## Task
Among these entries, how many lines contain "equals"? Say the number and nothing else.

## Data
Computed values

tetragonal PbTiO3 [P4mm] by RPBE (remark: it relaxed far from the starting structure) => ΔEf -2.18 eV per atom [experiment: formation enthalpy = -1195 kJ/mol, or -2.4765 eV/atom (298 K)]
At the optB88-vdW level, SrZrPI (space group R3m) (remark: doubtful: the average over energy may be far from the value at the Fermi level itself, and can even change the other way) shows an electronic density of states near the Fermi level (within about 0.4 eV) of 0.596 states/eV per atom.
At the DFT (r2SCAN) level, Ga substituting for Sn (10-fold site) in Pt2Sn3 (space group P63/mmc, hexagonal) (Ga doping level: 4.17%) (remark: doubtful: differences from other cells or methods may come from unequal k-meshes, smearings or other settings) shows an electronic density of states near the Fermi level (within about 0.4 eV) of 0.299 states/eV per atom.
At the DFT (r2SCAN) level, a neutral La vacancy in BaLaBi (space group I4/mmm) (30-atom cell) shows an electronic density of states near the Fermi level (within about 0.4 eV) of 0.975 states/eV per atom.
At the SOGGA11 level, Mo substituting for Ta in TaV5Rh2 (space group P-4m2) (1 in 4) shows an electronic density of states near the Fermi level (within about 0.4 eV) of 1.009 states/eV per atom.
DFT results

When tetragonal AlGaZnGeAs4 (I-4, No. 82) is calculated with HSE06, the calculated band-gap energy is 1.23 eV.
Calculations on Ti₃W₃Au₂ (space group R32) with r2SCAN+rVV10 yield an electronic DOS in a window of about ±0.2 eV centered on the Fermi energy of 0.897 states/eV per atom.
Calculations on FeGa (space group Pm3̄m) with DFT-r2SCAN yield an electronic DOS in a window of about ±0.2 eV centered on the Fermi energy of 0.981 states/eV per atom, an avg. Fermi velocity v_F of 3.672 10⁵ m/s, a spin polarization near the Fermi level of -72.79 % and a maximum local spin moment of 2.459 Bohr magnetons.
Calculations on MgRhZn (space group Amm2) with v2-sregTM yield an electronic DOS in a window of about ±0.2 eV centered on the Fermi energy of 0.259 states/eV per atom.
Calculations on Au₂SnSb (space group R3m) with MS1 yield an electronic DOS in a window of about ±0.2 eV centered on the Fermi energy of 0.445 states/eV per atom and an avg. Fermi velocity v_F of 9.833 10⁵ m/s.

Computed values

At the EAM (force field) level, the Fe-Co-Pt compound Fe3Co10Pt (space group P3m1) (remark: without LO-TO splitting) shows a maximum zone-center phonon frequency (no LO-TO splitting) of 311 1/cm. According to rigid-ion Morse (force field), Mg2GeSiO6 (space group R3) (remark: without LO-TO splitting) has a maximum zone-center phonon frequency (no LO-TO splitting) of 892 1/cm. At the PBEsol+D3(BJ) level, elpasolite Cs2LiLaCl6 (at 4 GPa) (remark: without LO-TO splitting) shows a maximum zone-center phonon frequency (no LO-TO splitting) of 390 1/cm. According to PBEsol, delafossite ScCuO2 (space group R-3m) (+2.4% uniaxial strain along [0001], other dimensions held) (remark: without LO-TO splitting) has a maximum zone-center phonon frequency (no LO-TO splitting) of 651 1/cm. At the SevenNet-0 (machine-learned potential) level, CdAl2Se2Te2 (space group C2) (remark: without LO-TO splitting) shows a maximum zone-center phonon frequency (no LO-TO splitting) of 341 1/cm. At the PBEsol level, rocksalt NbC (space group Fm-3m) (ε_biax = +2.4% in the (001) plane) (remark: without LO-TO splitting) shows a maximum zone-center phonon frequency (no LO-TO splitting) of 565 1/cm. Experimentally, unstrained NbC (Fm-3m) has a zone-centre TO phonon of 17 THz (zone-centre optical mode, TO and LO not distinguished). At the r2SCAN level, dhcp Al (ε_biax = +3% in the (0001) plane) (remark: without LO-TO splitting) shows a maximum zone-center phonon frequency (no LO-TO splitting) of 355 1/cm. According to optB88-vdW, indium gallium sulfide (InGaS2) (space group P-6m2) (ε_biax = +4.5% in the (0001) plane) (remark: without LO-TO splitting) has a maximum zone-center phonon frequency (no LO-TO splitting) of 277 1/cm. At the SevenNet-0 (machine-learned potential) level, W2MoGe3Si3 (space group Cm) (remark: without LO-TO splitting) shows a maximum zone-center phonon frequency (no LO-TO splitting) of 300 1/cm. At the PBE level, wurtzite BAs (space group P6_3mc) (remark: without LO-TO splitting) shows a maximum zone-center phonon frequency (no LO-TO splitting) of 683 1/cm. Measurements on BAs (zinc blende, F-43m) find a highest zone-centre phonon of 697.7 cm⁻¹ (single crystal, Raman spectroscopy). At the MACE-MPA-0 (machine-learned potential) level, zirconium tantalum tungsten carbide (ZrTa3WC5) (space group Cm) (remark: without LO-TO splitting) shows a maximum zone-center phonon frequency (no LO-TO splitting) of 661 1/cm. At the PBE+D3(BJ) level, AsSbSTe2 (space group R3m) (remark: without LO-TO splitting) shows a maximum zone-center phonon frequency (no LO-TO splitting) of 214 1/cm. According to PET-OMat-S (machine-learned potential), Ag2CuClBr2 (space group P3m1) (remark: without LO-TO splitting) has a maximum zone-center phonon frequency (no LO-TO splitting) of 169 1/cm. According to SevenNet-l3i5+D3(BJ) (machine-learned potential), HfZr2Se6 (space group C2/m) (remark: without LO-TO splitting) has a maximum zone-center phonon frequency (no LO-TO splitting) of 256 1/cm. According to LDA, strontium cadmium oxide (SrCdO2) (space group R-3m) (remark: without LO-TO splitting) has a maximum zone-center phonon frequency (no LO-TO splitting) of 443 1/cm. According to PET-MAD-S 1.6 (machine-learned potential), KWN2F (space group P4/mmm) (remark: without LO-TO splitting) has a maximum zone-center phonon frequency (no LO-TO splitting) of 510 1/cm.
...
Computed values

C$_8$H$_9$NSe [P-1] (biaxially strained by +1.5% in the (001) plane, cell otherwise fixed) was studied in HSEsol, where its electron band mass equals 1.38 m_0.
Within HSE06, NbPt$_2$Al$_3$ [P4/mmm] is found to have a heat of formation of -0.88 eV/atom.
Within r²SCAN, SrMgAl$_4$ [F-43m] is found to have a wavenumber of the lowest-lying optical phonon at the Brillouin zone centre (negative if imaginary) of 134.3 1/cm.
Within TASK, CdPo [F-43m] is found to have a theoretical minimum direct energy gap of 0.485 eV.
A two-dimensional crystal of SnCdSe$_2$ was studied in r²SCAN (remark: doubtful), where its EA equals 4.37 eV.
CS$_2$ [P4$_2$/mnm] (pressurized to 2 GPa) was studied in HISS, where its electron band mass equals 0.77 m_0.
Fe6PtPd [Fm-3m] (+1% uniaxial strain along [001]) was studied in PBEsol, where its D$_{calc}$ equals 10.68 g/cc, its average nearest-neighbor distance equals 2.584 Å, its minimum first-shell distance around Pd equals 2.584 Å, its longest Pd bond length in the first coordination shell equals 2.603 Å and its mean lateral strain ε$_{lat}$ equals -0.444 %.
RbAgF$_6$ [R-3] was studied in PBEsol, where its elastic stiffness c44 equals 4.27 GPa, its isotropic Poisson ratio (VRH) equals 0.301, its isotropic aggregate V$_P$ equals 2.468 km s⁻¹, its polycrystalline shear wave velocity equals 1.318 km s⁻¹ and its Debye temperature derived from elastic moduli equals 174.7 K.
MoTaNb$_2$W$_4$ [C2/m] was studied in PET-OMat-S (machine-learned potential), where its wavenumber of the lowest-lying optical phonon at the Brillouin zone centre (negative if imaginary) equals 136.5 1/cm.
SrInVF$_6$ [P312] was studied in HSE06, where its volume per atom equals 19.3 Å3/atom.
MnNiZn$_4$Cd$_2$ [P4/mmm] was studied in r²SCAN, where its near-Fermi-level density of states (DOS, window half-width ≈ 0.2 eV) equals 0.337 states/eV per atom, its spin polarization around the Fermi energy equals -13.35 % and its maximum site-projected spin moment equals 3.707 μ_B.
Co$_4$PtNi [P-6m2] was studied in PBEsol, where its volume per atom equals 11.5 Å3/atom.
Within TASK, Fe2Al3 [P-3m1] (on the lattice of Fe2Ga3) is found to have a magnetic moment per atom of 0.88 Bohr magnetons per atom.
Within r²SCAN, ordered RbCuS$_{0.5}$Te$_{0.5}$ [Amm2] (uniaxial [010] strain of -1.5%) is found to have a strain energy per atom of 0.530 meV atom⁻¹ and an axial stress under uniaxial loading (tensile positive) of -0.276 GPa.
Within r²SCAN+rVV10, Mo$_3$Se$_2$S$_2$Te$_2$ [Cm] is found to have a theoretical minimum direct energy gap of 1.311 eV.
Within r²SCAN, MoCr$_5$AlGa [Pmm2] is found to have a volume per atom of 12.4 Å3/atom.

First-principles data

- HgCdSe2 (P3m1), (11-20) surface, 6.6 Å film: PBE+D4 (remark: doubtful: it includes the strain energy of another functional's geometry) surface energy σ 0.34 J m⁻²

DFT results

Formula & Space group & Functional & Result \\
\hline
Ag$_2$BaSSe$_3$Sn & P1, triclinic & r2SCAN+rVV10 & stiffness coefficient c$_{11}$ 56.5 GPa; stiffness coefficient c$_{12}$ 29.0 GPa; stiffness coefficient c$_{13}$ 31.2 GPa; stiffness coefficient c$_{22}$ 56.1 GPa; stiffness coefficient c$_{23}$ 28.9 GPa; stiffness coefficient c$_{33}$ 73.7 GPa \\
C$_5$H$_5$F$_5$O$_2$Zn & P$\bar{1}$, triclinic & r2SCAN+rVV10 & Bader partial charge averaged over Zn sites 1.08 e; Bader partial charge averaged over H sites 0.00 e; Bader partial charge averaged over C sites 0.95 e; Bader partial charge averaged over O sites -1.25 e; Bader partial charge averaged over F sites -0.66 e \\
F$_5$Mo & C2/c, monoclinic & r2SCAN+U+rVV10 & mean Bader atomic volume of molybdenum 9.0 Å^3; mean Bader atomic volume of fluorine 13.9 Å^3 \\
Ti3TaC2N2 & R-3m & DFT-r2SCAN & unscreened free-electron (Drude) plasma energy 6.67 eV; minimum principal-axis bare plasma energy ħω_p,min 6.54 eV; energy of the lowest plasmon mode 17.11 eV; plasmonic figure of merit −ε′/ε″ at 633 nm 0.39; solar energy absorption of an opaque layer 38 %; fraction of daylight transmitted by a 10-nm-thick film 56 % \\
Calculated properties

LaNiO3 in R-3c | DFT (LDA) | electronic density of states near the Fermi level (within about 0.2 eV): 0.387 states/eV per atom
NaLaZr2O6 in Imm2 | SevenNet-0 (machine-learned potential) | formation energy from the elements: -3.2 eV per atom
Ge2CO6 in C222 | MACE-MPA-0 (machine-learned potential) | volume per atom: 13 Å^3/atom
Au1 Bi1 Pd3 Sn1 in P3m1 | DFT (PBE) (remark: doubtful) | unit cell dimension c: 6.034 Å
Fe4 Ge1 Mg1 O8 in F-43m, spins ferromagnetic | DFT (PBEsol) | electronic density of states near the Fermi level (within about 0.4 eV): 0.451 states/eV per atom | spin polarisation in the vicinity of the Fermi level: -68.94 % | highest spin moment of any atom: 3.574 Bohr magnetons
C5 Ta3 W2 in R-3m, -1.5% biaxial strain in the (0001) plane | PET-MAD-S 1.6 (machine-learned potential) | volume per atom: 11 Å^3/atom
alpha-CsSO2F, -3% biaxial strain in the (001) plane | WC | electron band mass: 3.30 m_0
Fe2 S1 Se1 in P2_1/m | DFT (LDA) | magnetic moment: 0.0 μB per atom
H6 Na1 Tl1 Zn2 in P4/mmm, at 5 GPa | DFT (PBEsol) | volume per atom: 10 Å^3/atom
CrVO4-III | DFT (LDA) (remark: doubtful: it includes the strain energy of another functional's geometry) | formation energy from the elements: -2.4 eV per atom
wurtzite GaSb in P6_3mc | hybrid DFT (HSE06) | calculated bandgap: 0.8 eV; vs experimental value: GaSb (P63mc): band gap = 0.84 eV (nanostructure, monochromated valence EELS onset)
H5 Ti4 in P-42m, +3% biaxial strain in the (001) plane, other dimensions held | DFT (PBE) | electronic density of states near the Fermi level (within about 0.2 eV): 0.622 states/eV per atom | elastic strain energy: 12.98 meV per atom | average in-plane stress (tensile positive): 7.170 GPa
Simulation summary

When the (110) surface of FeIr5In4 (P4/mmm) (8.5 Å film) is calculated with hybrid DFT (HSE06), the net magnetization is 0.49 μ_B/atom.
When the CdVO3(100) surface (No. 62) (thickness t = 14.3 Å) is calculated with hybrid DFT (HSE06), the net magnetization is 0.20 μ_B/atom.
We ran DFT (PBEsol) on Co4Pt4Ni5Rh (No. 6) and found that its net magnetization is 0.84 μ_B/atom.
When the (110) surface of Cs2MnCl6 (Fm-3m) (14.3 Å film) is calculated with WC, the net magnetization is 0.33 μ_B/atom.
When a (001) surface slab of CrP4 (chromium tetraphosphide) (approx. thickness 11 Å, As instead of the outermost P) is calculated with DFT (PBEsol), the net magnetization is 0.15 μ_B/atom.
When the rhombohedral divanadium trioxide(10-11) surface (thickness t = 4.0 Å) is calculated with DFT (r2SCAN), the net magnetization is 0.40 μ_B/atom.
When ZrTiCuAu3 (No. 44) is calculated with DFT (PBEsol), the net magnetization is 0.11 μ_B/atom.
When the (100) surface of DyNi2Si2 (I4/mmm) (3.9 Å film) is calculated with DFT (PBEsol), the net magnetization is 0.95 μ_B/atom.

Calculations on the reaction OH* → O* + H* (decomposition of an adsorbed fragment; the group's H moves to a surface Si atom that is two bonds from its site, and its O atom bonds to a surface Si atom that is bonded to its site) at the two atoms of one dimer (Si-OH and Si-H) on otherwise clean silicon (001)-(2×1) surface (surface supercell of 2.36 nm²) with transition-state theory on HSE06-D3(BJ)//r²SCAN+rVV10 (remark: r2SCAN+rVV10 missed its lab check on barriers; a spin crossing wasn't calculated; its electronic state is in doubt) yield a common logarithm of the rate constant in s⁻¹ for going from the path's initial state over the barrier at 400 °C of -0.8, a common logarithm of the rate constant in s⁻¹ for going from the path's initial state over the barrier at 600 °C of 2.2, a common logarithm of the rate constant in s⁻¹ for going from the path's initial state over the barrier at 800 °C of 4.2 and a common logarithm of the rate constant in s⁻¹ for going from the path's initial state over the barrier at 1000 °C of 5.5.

## Your solution
9